Will Waspe's Whispers

If you watched last Sunday's ITV play from London Weekend, Ben Spray, and felt you'd seen it before — you were right.

The same play was networked by Granada in February 1961. But not a word of that was breathed by London Weekend, despite assurances of a screen announcement given to author Peter Nichols and his agent Peggy Ramsey — who are naturally irked at having a twelve-year-old play passed off as a brand-new piece from a man generally regarded as the best comedy dramatist of the day.

Other authors are likely to be a little more careful in future to get such assurances in writing. In fact, it has hitherto been comparatively rare for any dramatist — however successful — to sell the same play to two different companies, but it is likely to happen more frequently in future. While some companies can still be tricky over limitations on their rights, most authors nowadays can get contracts that allow the copyrights to revert to them after two-and-a-half-years.

Comings and goings

All's well that ends well, it might hopefully and unoriginally be said of recent traumatic times at the Hampstead Theatre Club, where the Tokyo Kid Brothers (with their pot-pourri of Japanese ' rock ' and ' protest ') were surprised to find themselves opening on Monday — and thus clashing with their classical compatriots of Kabuki at Sadler's Wells.

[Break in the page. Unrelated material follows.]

Relaxed crystal structures

W3Ni3BP2 (P-62m), relaxed in r2SCAN:
{"group": "P-62m", "cell": {"a": 5.695, "c": 3.713}, "sites": [["W", "3f", 0.404, 0, 0], ["Ni", "3g", 0.7514, 0, 0.5], ["B", "1a", 0, 0, 0], ["P", "2d", "1/3", "2/3", 0.5]]}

They came to the rescue of Hampstead boss Vivian Matalon, obliged to close prematurely the Patty Welles play, The Lottery. Matalon's troubles with this little number began long before he saw the critics' stinging notices. After hard days with Patty, the play's director Ronald Hayman — though officially credited with the job to the end — had walked out in despair a week before the opening, leaving Matalon himself to take over and hold together a cast that came, I'm told, within an ace of following Hayman through the exit door.

Square holes

That job from which Bill Hays has been unceremoniously booted, the artistic directorship of the Leeds Playhouse, has gone to John Harrison, who has survived previous periods of working with boards of governors — at Nottingham and Birmingham. He takes over in September.

Meanwhile I'm pleased to hear that Hays has thoughtfully kept in touch with old chums at the BBC, where he used to direct TV operas. He's returning to that comforting fold to direct The Gondoliers for producer Cedric Messina when he leaves Leeds.